- US announces more sanctions against Venezuela, $56m in aid for its neighbours
- Lima Group urges ICC to declare aid blockade 'crime against humanity'
Venezuelan President Nicolas Maduro accused the American government of manufacturing a crisis in an attempt to start a war in South America, in an interview broadcast on Monday.
"Everything that the United States government has done has been doomed to failure," Maduro told American broadcaster ABC News from the presidential palace in Caracas in remarks translated by the network from Spanish.
"They are trying to fabricate a crisis to justify political escalation and a military intervention in Venezuela to bring a war to South America."
Earlier in the day, US Vice President Mike Pence and Venezuela opposition leader Juan Guaido agreed on a strategy to tighten the noose around President Nicolas Maduro following a meeting with regional allies in Colombia.
Pence announced more sanctions against Venezuela and $56 million in aid for neighboring countries grappling with a flood of people fleeing the economically stricken country.
US Vice President Mike Pence announced $56 million in aid to Venezuelans as well as tougher US sanctions as he joined a Lima Group meeting of Latin American countries plus Canada that was also attended by opposition leader Juan Guaido.
The group also urged the International Criminal Court to declare Maduro's refusal to allow in humanitarian aid a "crime against humanity."
The United States is among some 50 countries that recognize Guaido as Venezuela's interim president.

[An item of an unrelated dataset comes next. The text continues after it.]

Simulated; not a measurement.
{"formula": "SnS0.25Se0.75", "space_group": "Pnma", "property": "random alloy", "of": {"alloy": "SnS1-xSex", "x": 0.75}, "method": {"name": "r²SCAN+rVV10 on a special quasirandom cell of 80 atoms, at 0 K and without the entropy of mixing; the gap is HSE06's without spin–orbit coupling, self-consistent on one k-point, plus what a dense mesh adds in the end members, and with degenerate band edges averaged", "program": "The DFT code, and icet 4.0 for the arrangement", "known_error": "In our tests on 150 semiconductors to which it gave 1 to 4 eV, HSE06 missed the measured gap by 0.3 eV on average, and was up to about 1 eV too narrow in ionic ones; in 15 alloys, mostly of tetrahedral semiconductors, its bowing was 0.2 eV off on average."}, "notes": ["A point with no name holds a band edge of an end member, and in the alloy may lie on a valley's slope.", "The gap with spin–orbit coupling is HSE06's, less the 0.02 eV that the coupling takes from the end members' gaps in r²SCAN+rVV10, in proportion.", "The distances are means over each shared site's 3 nearest atoms.", "The formation energy is relative to grey Sn, trigonal Se and orthorhombic S₈.", "Coordinates of k are in the reciprocal axes of the conventional cell."], "values": {"band_gap_eV": 1.07, "band_gap_with_spin_orbit_eV": 1.05, "gap_type": "indirect", "valence_top_at": "near k = (0, 0, 0.46)", "conduction_bottom_at": "near k = (0, 0.32, 0)", "least_direct_gap_eV": 1.34, "gaps_to_the_conduction_edge_at_other_points_eV": {"Γ": 1.32, "near k = (0, 0.49, 0.12)": 1.37, "near k = (0, 0, 0.16)": 1.45}, "bowing_at_this_x_eV": 0.02, "end_members_gaps_in_this_structure_eV": {"SnS": 1.18, "SnSe": 1.04}, "mixing_energy_meV_per_atom": 3.1, "interaction_parameter_eV_per_shared_site": 0.033, "formation_energy_eV_per_atom": -0.486, "density_g_per_cm3": 5.81, "volume_Å3_per_atom": 26.58, "volume_above_vegards_law_percent": 0.3, "mean_nearest_neighbour_distances_Å": {"Sn–S": 2.65, "Sn–Se": 2.76}}, "measured": ["Measured on undoped Sn4Se3S (alloy, Pnma): band gap 0.94 eV (300 K).", "Measured on undoped Sn4Se3S (alloy, Pnma): band gap 0.99 eV (77 K)."], "structure": {"cell": {"a": 11.445, "b": 4.08, "c": 4.554}, "sites": [["Sn", "4c", 0.1182, 0.25, 0.1193], [{"S": 0.25, "Se": 0.75}, "4c", 0.3526, 0.25, 0.0134]], "relaxed_in": "r²SCAN+rVV10", "starting_structure": "one between the relaxed SnS and SnSe, both begun in the structure of SnS, which is a measured one from the Crystallography Open Database"}, "ground_state": {"method": "r²SCAN+rVV10", "program": "dft", "energy_above_hull_meV_per_atom": 3}, "notes_on_the_results": {"notes": ["The structure is the supercell's average, in SnS's symmetry, and the atoms lie up to 0.10 Å from its sites. A learned potential took the relaxation's first steps, and DFT finished it.", "Another structure of this formula, one from OQMD in space group Pm, is level with the crystal, and has nearly the same volume."]}, "run_times": {"this_property": ["r²SCAN+rVV10 single point, 3 runs (8 atoms): from 5 s (32 k-points) to 8 s (80 k-points) on 4 vCPUs, summing to 19 s.", "r²SCAN+rVV10 relaxation, 2 runs (8 atoms, 9 steps): 12 s (50 k-points) and 20 s (210 k-points) on 4 vCPUs.", "r²SCAN+rVV10 single point with band energies, 4 runs (8 atoms, 50 k-points): from 5 s (bands at 25 k-points) to 9 s (bands at 91 k-points) on 4 vCPUs (AMD EPYC), summing to 25 s.", "r²SCAN+rVV10+SOC single point with band energies (8 atoms, 32 k-points, bands at 15 k-points): 31 s on 4 vCPUs (AMD EPYC 7R43).", "The learned potential PET-MAD, first guess at the structure, which DFT may not use (8 atoms): 11 s on 4 vCPUs (AMD EPYC).", "r²SCAN+rVV10 single point, 2 runs (8 atoms): 7 s (80 k-points) and 8 s (40 k-points, spin-polarised) on 4 vCPUs (AMD EPYC).", "r²SCAN+rVV10 relaxation (8 atoms, 40 k-points, 11 steps): 15 s on 4 vCPUs (AMD EPYC).", "r²SCAN+rVV10 relaxation, 2 runs: 11 s (8 atoms, 192 k-points, 9 steps) and 90 s (80 atoms, 2×2×2 k-mesh, 7 steps) on 16 vCPUs (AMD EPYC).", "r²SCAN+rVV10 single point with band energies, 2 runs: 6 s (8 atoms, 48 k-points, bands at 84 k-points) and 71 s (80 atoms, 1 k-point, bands at 8 k-points) on 16 vCPUs (Intel Xeon).", "r²SCAN+rVV10 single point with band energies, 5 runs (8 atoms): from 3 s (10 k-points, bands at 8 k-points) to 6 s (48 k-points, bands at 37 k-points) on 4 vCPUs (AMD EPYC), summing to 23 s.", "The learned potential PET-MAD, relaxations of the shaken end members, with the choice of their supercell (80 atoms): 36 s on 4 vCPUs (AMD EPYC).", "HSE06 single point with band energies, 4 runs (8 atoms, bands at 8 k-points): from 13 s to 21 s (both of those: 72 k-points) on 16 vCPUs, summing to 61 s.", "icet and the learned potential PET-MAD, search for a special quasirandom structure, and its relaxation to start DFT from (80 atoms): 38 s on 4 vCPUs (AMD EPYC).", "r²SCAN+rVV10+SOC single point with band energies, 2 runs (8 atoms, 10 k-points, bands at 8 k-points): 6 to 9 s each on 4 vCPUs (AMD EPYC).", "HSE06 single point with unfolded bands (80 atoms, 1 k-point, bands at 7 k-points): 48 min on 32 vCPUs (Intel Xeon).", "Together these used 27 vCPU-hours.", "Of these, the runs added for a random alloy's supercell (methods run: r²SCAN+rVV10, a learned potential, HSE06, r²SCAN+rVV10+SOC) used 27 vCPU-hours.", "A calculation may also rest on runs that weren't added for it.", "Its runs, timed or not, include those on its pure end members."]}}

Maduro blasted the talks in Bogota as being "politics to attempt to establish a parallel government in Venezuela."
Washington, he said, "wants Venezuela's oil" and is "willing to go to war for that oil."

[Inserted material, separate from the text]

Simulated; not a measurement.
{"formula": "C4H20B6N2O14", "space_group": "P-1", "property": "orbital make-up of the electronic states", "method": {"name": "r²SCAN+rVV10, with Löwdin's projections of the states", "program": "our DFT code", "known_error": "In our tests on 61 crystals, our DFT code and VASP agreed within 0.05 eV on a centre and 1 point on a share nine times in ten, but another choice of orbitals often changes a share by 10 to 60% of itself, and typically moves a centre by 0.1 eV, or by 0.3 for an early metal's d and 0.7 for a metal's p."}, "notes": ["Our DFT code projects the states on free atoms' orbitals, made orthogonal by Löwdin's method, and our own script averages over energy, so counts and shares are approximate.", "A shell's centre is the mean energy of the middle 80% of its filled states, over all its element's atoms, and its marks are the means around their 10% and 90% points. Its count includes its share of the bonds, so a formally empty shell has one too.", "What a shell has below the lowest energy that is counted, as in the 2s bands of N, O and F, is left out, so its count can be short.", "Energies are from the valence-band top, and states are counted down to −12 eV. A shell may have gaps between its marks, so its centre is a mean and needn't be a level. Weight in a distant band can pull a mark far out, and the centre too.", "The shares of the highest filled and the lowest empty state are means over any states that are degenerate with them. Those within 0.3 eV can differ, since a flatter band nearby can outweigh that state.", "The remaining notes are on the crystal's structure and ground state.", "In a crystal of molecules, the gap in r²SCAN+rVV10 was typically 35 to 45% narrower than by G₀W₀ in our tests."], "caution": "Some of these results are doubtful; see the notes after them.", "structure": {"cell": {"a": 5.677, "b": 6.302, "c": 11.583, "alpha": 92.17, "beta": 97.89, "gamma": 116.06}, "sites": [["C", "2i", 0.1008, 0.2515, 0.4951], ["C", "2i", 0.2569, 0.151, 0.5713], ["H", "2i", -0.0118, 0.6093, 0.0844], ["H", "2i", 0.0267, 0.7059, 0.456], ["H", "2i", 0.0542, 0.0479, 0.3416], ["H", "2i", 0.1741, 0.8406, 0.6561], ["H", "2i", 0.167, 0.5496, 0.7504], ["H", "2i", 0.2346, 0.4122, 0.4616], ["H", "2i", 0.2325, 0.8665, 0.2443], ["H", "2i", 0.3711, 0.2743, 0.6495], ["H", "2i", 0.3918, 0.1172, 0.5234], ["H", "2i", 0.3992, 0.0256, 0.8984], ["B", "2i", 0.2012, 0.4382, 0.1439], ["B", "2i", 0.3188, 0.204, 0.0156], ["B", "2i", 0.4412, 0.2213, 0.2353], ["O", "2i", 0.0823, 0.5846, 0.1567], ["O", "2i", 0.1973, 0.3518, 0.0306], ["O", "2i", 0.2862, 0.656, 0.7027], ["O", "2i", 0.308, 0.1268, 0.903], ["O", "2i", 0.3017, 0.0147, 0.2951], ["O", "2i", 0.311, 0.3797, 0.2391], ["O", "2i", 0.4374, 0.146, 0.1104], ["N", "2i", 0.071, 0.9223, 0.6075]], "relaxed_in": "r²SCAN+rVV10", "starting_structure": "a measured one from the Crystallography Open Database"}, "values": {"filled_shells": {"C 2p": {"electrons_per_atom": 2.9, "centre_eV": -4.58, "lower_mark_eV": -8.2, "upper_mark_eV": -2.4}, "H 1s": {"electrons_per_atom": 0.5, "centre_eV": -5.45, "lower_mark_eV": -9.0, "upper_mark_eV": -2.6}, "B 2p": {"electrons_per_atom": 1.1, "centre_eV": -5.03, "lower_mark_eV": -7.6, "upper_mark_eV": -2.4}, "O 2p": {"electrons_per_atom": 4.9, "centre_eV": -3.17, "lower_mark_eV": -7.5, "upper_mark_eV": -0.6}, "N 2p": {"electrons_per_atom": 3.7, "centre_eV": -6.1, "lower_mark_eV": -9.6, "upper_mark_eV": -1.8}}, "shares_within_0.3_eV_of_the_valence_band_top_percent": {"O 2p": 90, "N 2p": 4, "C 2p": 2, "B 2p": 1, "H 1s": 1, "the rest": 2}, "shares_within_0.3_eV_of_the_conduction_band_bottom_percent": {"H 1s": 34, "O 2p": 3, "B 2p": 3, "C 2p": 2, "the rest": 57}, "shares_of_the_highest_filled_state_percent": {"O 2p": 85, "N 2p": 7, "C 2p": 3, "H 1s": 2, "B 2p": 1, "the rest": 2}, "shares_of_the_lowest_empty_state_percent": {"H 1s": 36, "O 2p": 2, "C 2p": 2, "B 2p": 2, "the rest": 57}}, "ground_state": {"method": "r²SCAN+rVV10", "program": "our DFT code", "energy_above_hull_meV_per_atom": 44, "magnetic_order": "none"}, "notes_on_the_results": {"notes": ["The rest of the states lies in shells that aren't named, such as most elements' outer s, or in no orbital, as between the atoms. At the conduction-band bottom it is so large that the named shells are a poor description."]}, "run_times": {"this_property": ["Our DFT code, r²SCAN+rVV10 single point with density of states (46 atoms, 75 k-points, 550-point k-mesh for the density of states): 96 s on 16 vCPUs (AMD EPYC)."]}}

"The extremist Ku Klux Klan government that Donald Trump directs wants a war over oil, and more than just oil," Maduro said, describing Venezuela as a "pacifist, humble nation."
But he also said he was ready to participate in a "direct dialogue" with the Trump administration.

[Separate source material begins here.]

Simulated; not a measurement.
{"material": "amorphous SiO₂/largely crystalline HfO₂ with an oxide layer of 75% U and 25% Te", "family": "dipole layers between amorphous silica and largely crystalline hafnia", "design": {"dopant": "Te", "codopant": "U", "share": 75}, "added_cations_1e14_per_cm2": {"Te": 1.81, "U": 5.44}, "method": "Learned potentials made this structure. NEP89 quenched the two films, and PET-MAD relaxed them, and then, with every mass set to 25 u, melted the middle of the stack at 5000 K, held it at 3200 K for 4.5 ps, cooled it to 1400 K in 9 ps and then to 100 K, and relaxed it. r²SCAN at 500 eV (PAW, Γ point, dipole correction) then relaxed it for up to 12 steps, towards 0.12 eV/Å. Atoms tagged 0 stayed where the potentials put them, and those tagged 2 moved as one body. The undoped stacks' and crystalline oxides' values were calculated beforehand in the DFT code, with the same PAW files. A threshold shift is the vacuum step of a blank, which is the same stack with a layer of HfO₂, less this stack's.", "check_against_measurements": "This method missed its check: for six elements, differences between mean shifts were 0.32 V off, where 0.25 was allowed and predicting no change gives 0.44. That supports a large change's direction, and not its size. The other quantities are unchecked. No measured shift was compared for Te. No measured shift was compared for U.", "limits": "There is no silicon channel, gate metal or fixed charge, and the layer was put at the interface by hand. The potentials have no explicit long-range electrostatics. PET-MAD's energies favour large dipoles more than r²SCAN's do, so it probably exaggerates differences between layers. The slab's free faces can set its gap. The melt's height is fixed by an assumed volume for each oxide, which the added thickness mostly repeats.", "note": "This is one small glass. Its step scatters from glass to glass by 0.6 to 1.2 V, depending on the layer, so only the mean of many is a prediction. A state's shares are as the DFT code divides it among the atoms, and another division would give other shares.", "zero_of_the_shifts": "The blank only adds HfO₂ to HfO₂, which should shift nothing, yet its vacuum step lies 0.26 ± 0.05 V from that of the stack with no layer, for an unknown cause. So the zero of these shifts is unsure by about that much, and those from the blank were mostly more negative than the measured ones.", "threshold_shift_of_all_cells_V": {"mean": -0.305, "standard_error": 0.071, "cells": 121, "mean_from_the_stack_with_no_layer": -0.029}, "r2SCAN": {"vacuum_step_hafnia_less_silica_eV": -0.675, "slab_gap_eV": 1.245, "highest_filled_state_shares": {"Si": 0.0, "O": 0.95, "Hf": 0.05, "U": 0.0, "Te": 0.0}, "lowest_empty_state_shares": {"Si": 0.0, "O": 0.08, "Hf": 0.0, "U": 0.92, "Te": 0.0}, "threshold_shift_V": -1.346, "largest_force_left_eV_per_angstrom": 0.256, "dopants": {"Te": {"effective_coordination_number": 3.69, "oxygen_bond_angstrom": 1.953, "share_of_its_oxygens_on_Si": 0.0, "share_of_its_oxygens_on_Hf": 0.88}, "U": {"effective_coordination_number": 4.67, "oxygen_bond_angstrom": 2.02, "share_of_its_oxygens_on_Si": 0.23, "share_of_its_oxygens_on_Hf": 0.6}}, "Si_O_Si_bridges": 41, "oxygens_on_one_Si": 14, "O_O_bonds": 0}, "structure_from_the_learned_potentials": {"cell_angstrom": [10.5, 10.5, 30.0], "elements": "Si O O Si O O Si O O O O O O O O O O O Si Si O Si O O O O Si Si O O Si O O Si Si O Si O Si Si O O O O Si Si O O O O O O O Si Si O O O Si Si Si O O Si O O O Si O O O Si O Hf Hf O Hf O O O Hf O O Hf O O O O O O Hf Hf Hf O O O O Hf O Hf Hf O O Hf Hf O O Hf O Hf Hf O Hf O Hf O Hf O O O O O Hf O O Hf O O O Hf O O O O O O O O O O O Hf O Hf O O U O O O Te U O U O O O O U O Te O O O U O O O O O U O O O", "tags": "110110010111001001101111011001000100010100000111100100100011011010001010111222122112212221121211222211121221122221121111221122121121211221221112111111111111111111111111111111", "positions_angstrom": [[4.574, 0.123, 11.302], [3.542, 6.632, 9.624], [6.627, 9.704, 5.218], [9.165, 0.289, 10.358], [7.533, 6.425, 12.04], [6.718, 4.893, 7.412], [4.509, 2.993, 8.125], [5.894, 2.913, 8.97], [7.6, 8.615, 7.51], [3.708, 0.453, 16.523], [5.232, 5.665, 11.208], [7.942, 9.932, 9.709], [5.556, 5.339, 5.075], [1.045, 4.351, 5.735], [4.307, 10.037, 9.757], [8.348, 3.036, 8.075], [1.243, 9.675, 5.349], [7.419, 4.856, 9.926], [1.244, 4.222, 11.794], [0.204, 8.68, 6.125], [3.088, 6.98, 12.283], [5.38, 4.265, 17.307], [3.673, 1.44, 11.634], [1.437, 7.914, 10.038], [4.457, 6.346, 7.194], [8.858, 0.671, 11.913], [3.653, 5.994, 11.125], [7.862, 9.688, 6.295], [9.864, 2.401, 6.038], [0.269, 3.876, 10.529], [4.021, 10.445, 8.234], [7.293, 3.114, 5.627], [2.915, 6.08, 5.102], [0.45, 2.576, 9.559], [3.371, 5.82, 8.257], [4.822, 3.277, 6.545], [7.117, 3.914, 8.656], [10.454, 9.809, 10.285], [1.555, 5.878, 5.991], [6.71, 6.103, 10.705], [3.652, 4.265, 8.674], [3.831, 10.454, 5.114], [1.917, 5.953, 7.572], [3.85, 1.557, 8.324], [6.113, 4.17, 6.073], [2.076, 1.506, 11.817], [6.704, 7.44, 9.748], [0.488, 5.244, 12.825], [8.961, 10.277, 14.629], [1.891, 1.73, 5.967], [5.171, 9.845, 7.253], [1.566, 1.631, 10.265], [8.015, 0.734, 6.783], [0.844, 2.901, 6.472], [7.376, 7.364, 13.358], [9.223, 9.119, 5.617], [2.683, 10.059, 7.399], [0.941, 3.118, 8.085], [0.158, 8.512, 9.298], [7.829, 8.407, 9.099], [2.395, 0.167, 5.912], [2.66, 4.726, 11.221], [7.421, 8.907, 12.907], [8.362, 2.306, 6.604], [3.924, 9.416, 12.136], [4.749, 7.971, 5.195], [0.517, 7.113, 5.734], [4.431, 6.442, 5.58], [9.268, 7.667, 9.367], [0.293, 8.938, 7.732], [9.622, 1.629, 9.58], [5.069, 9.499, 5.654], [0.185, 7.968, 15.597], [5.459, 0.939, 17.457], [0.603, 2.156, 20.728], [3.633, 9.233, 23.106], [4.751, 7.485, 23.395], [6.116, 0.482, 24.867], [8.017, 8.482, 18.203], [3.632, 5.739, 23.106], [4.748, 0.484, 23.392], [8.18, 2.474, 14.496], [5.95, 2.761, 17.093], [7.414, 9.228, 24.496], [3.633, 2.236, 23.104], [10.048, 6.016, 19.44], [8.884, 5.731, 23.107], [6.16, 2.228, 22.909], [8.558, 0.478, 24.917], [6.164, 9.693, 16.614], [1.45, 5.427, 20.305], [2.166, 9.232, 24.499], [5.467, 5.632, 20.605], [3.309, 3.986, 24.919], [5.244, 8.266, 18.871], [1.348, 2.587, 16.68], [8.558, 3.976, 24.916], [4.748, 3.987, 23.392], [8.563, 7.48, 24.923], [7.411, 2.227, 24.493], [3.176, 7.484, 18.77], [3.955, 1.637, 18.779], [3.75, 4.349, 16.927], [2.163, 2.234, 24.494], [0.348, 10.006, 14.367], [0.867, 3.984, 24.868], [8.885, 9.228, 23.106], [1.096, 9.348, 20.741], [7.296, 6.487, 20.319], [10.002, 7.48, 23.398], [9.998, 3.979, 23.393], [0.914, 9.223, 22.915], [7.414, 5.729, 24.496], [10.161, 0.382, 21.263], [5.885, 9.305, 20.738], [3.315, 7.486, 24.925], [3.794, 2.121, 20.736], [4.859, 0.418, 21.274], [10.13, 7.818, 21.384], [2.204, 0.798, 20.941], [6.162, 9.226, 22.911], [6.121, 7.48, 24.869], [1.706, 4.598, 16.874], [4.898, 3.802, 21.273], [6.117, 3.983, 24.867], [2.163, 5.735, 24.498], [10.485, 4.745, 15.708], [0.91, 2.228, 22.911], [6.051, 0.683, 14.556], [2.122, 8.661, 11.771], [6.161, 5.73, 22.91], [1.935, 7.503, 20.454], [0.911, 5.728, 22.913], [1.792, 6.123, 18.181], [2.469, 9.404, 18.853], [3.309, 0.486, 24.917], [8.883, 2.227, 23.103], [6.482, 0.338, 19.11], [0.872, 7.479, 24.874], [0.868, 0.484, 24.868], [2.255, 3.475, 20.69], [8.873, 7.538, 19.927], [1.066, 10.327, 16.188], [9.999, 0.478, 23.393], [1.583, 2.842, 12.582], [2.158, 5.883, 15.283], [4.364, 6.093, 15.07], [0.227, 1.639, 14.44], [6.011, 7.167, 14.223], [6.077, 0.559, 11.647], [9.163, 4.135, 19.307], [7.395, 0.486, 13.351], [4.38, 4.804, 13.837], [8.666, 0.143, 19.118], [1.516, 0.153, 12.577], [0.548, 3.879, 18.854], [8.874, 3.393, 17.278], [3.559, 5.798, 19.895], [9.673, 2.511, 15.749], [10.21, 4.065, 21.178], [6.403, 8.0, 17.291], [10.188, 9.185, 19.235], [4.088, 7.32, 16.652], [8.772, 0.767, 17.355], [0.213, 6.503, 14.433], [8.68, 6.903, 14.229], [0.675, 1.097, 18.852], [9.067, 2.199, 19.824], [7.886, 9.403, 20.65], [4.945, 7.592, 21.287], [2.144, 0.738, 17.628], [5.988, 5.242, 16.171], [0.74, 8.311, 13.183], [5.78, 4.831, 18.759]]}, "structure_after_r2SCAN": {"cell_angstrom": [10.5, 10.5, 30.0], "elements": "Si O O Si O O Si O O O O O O O O O O O Si Si O Si O O O O Si Si O O Si O O Si Si O Si O Si Si O O O O Si Si O O O O O O O Si Si O O O Si Si Si O O Si O O O Si O O O Si O Hf Hf O Hf O O O Hf O O Hf O O O O O O Hf Hf Hf O O O O Hf O Hf Hf O O Hf Hf O O Hf O Hf Hf O Hf O Hf O Hf O O O O O Hf O O Hf O O O Hf O O O O O O O O O O O Hf O Hf O O U O O O Te U O U O O O O U O Te O O O U O O O O O U O O O", "tags": "110110010111001001101111011001000100010100000111100100100011011010001010111222122112212221121211222211121221122221121111221122121121211221221112111111111111111111111111111111", "positions_angstrom": [[4.581, 0.012, 11.29], [3.536, 6.59, 9.663], [6.627, 9.704, 5.218], [9.142, 0.276, 10.361], [7.671, 6.363, 11.99], [6.718, 4.893, 7.412], [4.509, 2.993, 8.125], [5.886, 2.934, 8.988], [7.6, 8.615, 7.51], [3.885, -0.23, 16.232], [5.333, 5.57, 11.14], [7.907, 9.923, 9.729], [5.556, 5.339, 5.075], [1.045, 4.351, 5.735], [4.342, 9.99, 9.737], [8.348, 3.036, 8.075], [1.243, 9.675, 5.349], [7.519, 4.841, 9.898], [1.313, 4.121, 11.738], [0.204, 8.68, 6.125], [3.226, 6.782, 12.335], [5.62, 3.823, 17.02], [3.691, 1.341, 11.581], [1.393, 7.894, 10.129], [4.457, 6.346, 7.194], [8.91, 0.571, 11.948], [3.749, 5.85, 11.108], [7.862, 9.688, 6.295], [9.864, 2.401, 6.038], [0.307, 3.851, 10.497], [4.021, 10.445, 8.234], [7.293, 3.114, 5.627], [2.915, 6.08, 5.102], [0.431, 2.549, 9.529], [3.371, 5.82, 8.257], [4.822, 3.277, 6.545], [7.117, 3.914, 8.656], [10.434, 9.834, 10.208], [1.555, 5.878, 5.991], [6.803, 6.07, 10.678], [3.652, 4.265, 8.674], [3.831, 10.454, 5.114], [1.917, 5.953, 7.572], [3.85, 1.557, 8.324], [6.113, 4.17, 6.073], [2.094, 1.409, 11.692], [6.724, 7.422, 9.757], [0.571, 5.189, 12.736], [8.985, 10.256, 14.625], [1.891, 1.73, 5.967], [5.171, 9.845, 7.253], [1.576, 1.581, 10.162], [8.015, 0.734, 6.783], [0.844, 2.901, 6.472], [7.508, 7.206, 13.364], [9.223, 9.119, 5.617], [2.683, 10.059, 7.399], [0.941, 3.118, 8.085], [0.16, 8.507, 9.302], [7.831, 8.404, 9.094], [2.395, 0.167, 5.912], [2.754, 4.584, 11.201], [7.468, 8.788, 13.016], [8.362, 2.306, 6.604], [3.944, 9.3, 12.121], [4.749, 7.971, 5.195], [0.517, 7.113, 5.734], [4.431, 6.442, 5.58], [9.268, 7.666, 9.368], [0.293, 8.938, 7.732], [9.573, 1.652, 9.627], [5.069, 9.499, 5.654], [0.283, 7.033, 16.062], [5.692, 0.423, 16.942], [0.856, 1.705, 20.357], [3.9, 8.788, 22.756], [5.017, 7.04, 23.045], [6.382, 0.037, 24.517], [8.284, 8.062, 17.862], [3.898, 5.294, 22.757], [5.015, 0.039, 23.042], [8.132, 2.258, 14.272], [6.117, 2.304, 16.87], [7.681, 8.782, 24.146], [3.9, 1.791, 22.755], [10.308, 5.532, 19.156], [9.15, 5.286, 22.757], [6.426, 1.783, 22.559], [8.825, 0.033, 24.568], [6.417, 9.098, 16.234], [1.744, 5.036, 20.102], [2.432, 8.787, 24.15], [5.758, 5.193, 20.308], [3.576, 3.541, 24.569], [5.513, 7.812, 18.556], [1.891, 2.047, 16.489], [8.825, 3.531, 24.567], [5.015, 3.542, 23.043], [8.83, 7.035, 24.574], [7.677, 1.782, 24.143], [3.472, 6.994, 18.518], [4.181, 1.112, 18.388], [3.992, 3.965, 16.666], [2.429, 1.789, 24.145], [0.366, 10.037, 14.106], [1.133, 3.539, 24.519], [9.152, 8.782, 22.756], [1.343, 8.9, 20.41], [7.556, 6.133, 19.979], [10.269, 7.034, 23.048], [10.265, 3.534, 23.044], [1.18, 8.778, 22.566], [7.68, 5.284, 24.146], [10.415, -0.069, 20.908], [6.138, 8.856, 20.407], [3.581, 7.041, 24.576], [4.066, 1.673, 20.342], [5.117, -0.026, 20.899], [10.387, 7.374, 21.03], [2.452, 0.369, 20.538], [6.428, 8.781, 22.562], [6.388, 7.035, 24.519], [1.933, 4.057, 16.716], [5.164, 3.338, 20.909], [6.383, 3.538, 24.517], [2.429, 5.29, 24.149], [10.635, 4.212, 15.614], [1.176, 1.783, 22.561], [6.065, 0.558, 14.749], [2.199, 8.431, 11.872], [6.427, 5.284, 22.561], [2.229, 7.057, 20.217], [1.178, 5.283, 22.563], [2.082, 5.564, 18.032], [2.676, 8.894, 18.558], [3.576, 0.04, 24.567], [9.149, 1.782, 22.753], [6.746, -0.162, 18.67], [1.138, 7.034, 24.524], [1.134, 0.039, 24.518], [2.492, 3.035, 20.244], [9.167, 7.11, 19.55], [1.192, 9.88, 15.818], [10.266, 0.033, 23.044], [1.594, 2.717, 12.503], [2.274, 5.387, 15.118], [4.503, 5.659, 14.85], [0.273, 1.62, 14.393], [6.131, 6.863, 14.14], [6.071, 0.42, 11.736], [9.342, 3.742, 19.165], [7.392, 0.357, 13.394], [4.516, 4.412, 13.577], [8.881, -0.251, 18.855], [1.536, 0.032, 12.408], [0.571, 3.306, 18.415], [8.661, 3.194, 17.022], [3.85, 5.355, 19.678], [9.566, 2.271, 15.685], [10.486, 3.632, 20.852], [6.688, 7.474, 17.01], [10.424, 8.761, 18.895], [4.26, 6.834, 16.447], [8.975, 0.49, 17.11], [0.33, 6.156, 14.506], [8.817, 6.787, 14.25], [0.844, 0.635, 18.507], [9.254, 1.776, 19.58], [8.146, 8.985, 20.322], [5.194, 7.16, 20.947], [2.368, 0.206, 17.347], [6.18, 4.755, 15.812], [0.913, 8.157, 13.419], [6.054, 4.47, 18.425]]}, "run_times": ["melt and quench of 2 cells with the learned potential PET-MAD, 64 runs (174 atoms): 2,227 to 6,177 s each on 4 vCPUs (AMD EPYC, Intel Xeon).", "r²SCAN relaxation, 127 runs (174 atoms): 573 to 6,241 s each on 16 vCPUs (AMD EPYC, Intel Xeon).", "HSE06 single point, 4 runs (174 atoms): 844 to 1,177 s each on 16 vCPUs (AMD EPYC)."]}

Asked if he would allow Guaido back into the country, Maduro said: "He has to respect the laws."
Guaido "can leave and come back and will have to see the face of justice because justice had prohibited him from him leaving the country."
A team of six journalists from the US-based TV network Univision said it was detained for nearly three hours in Caracas Monday after Maduro was offended by questions about poverty and the legtimacy of his rule which they had asked him during an interview.
Venezuelan authorities seized the team's equipment, too, said anchorman Jorge Ramos of the big Spanish-language network.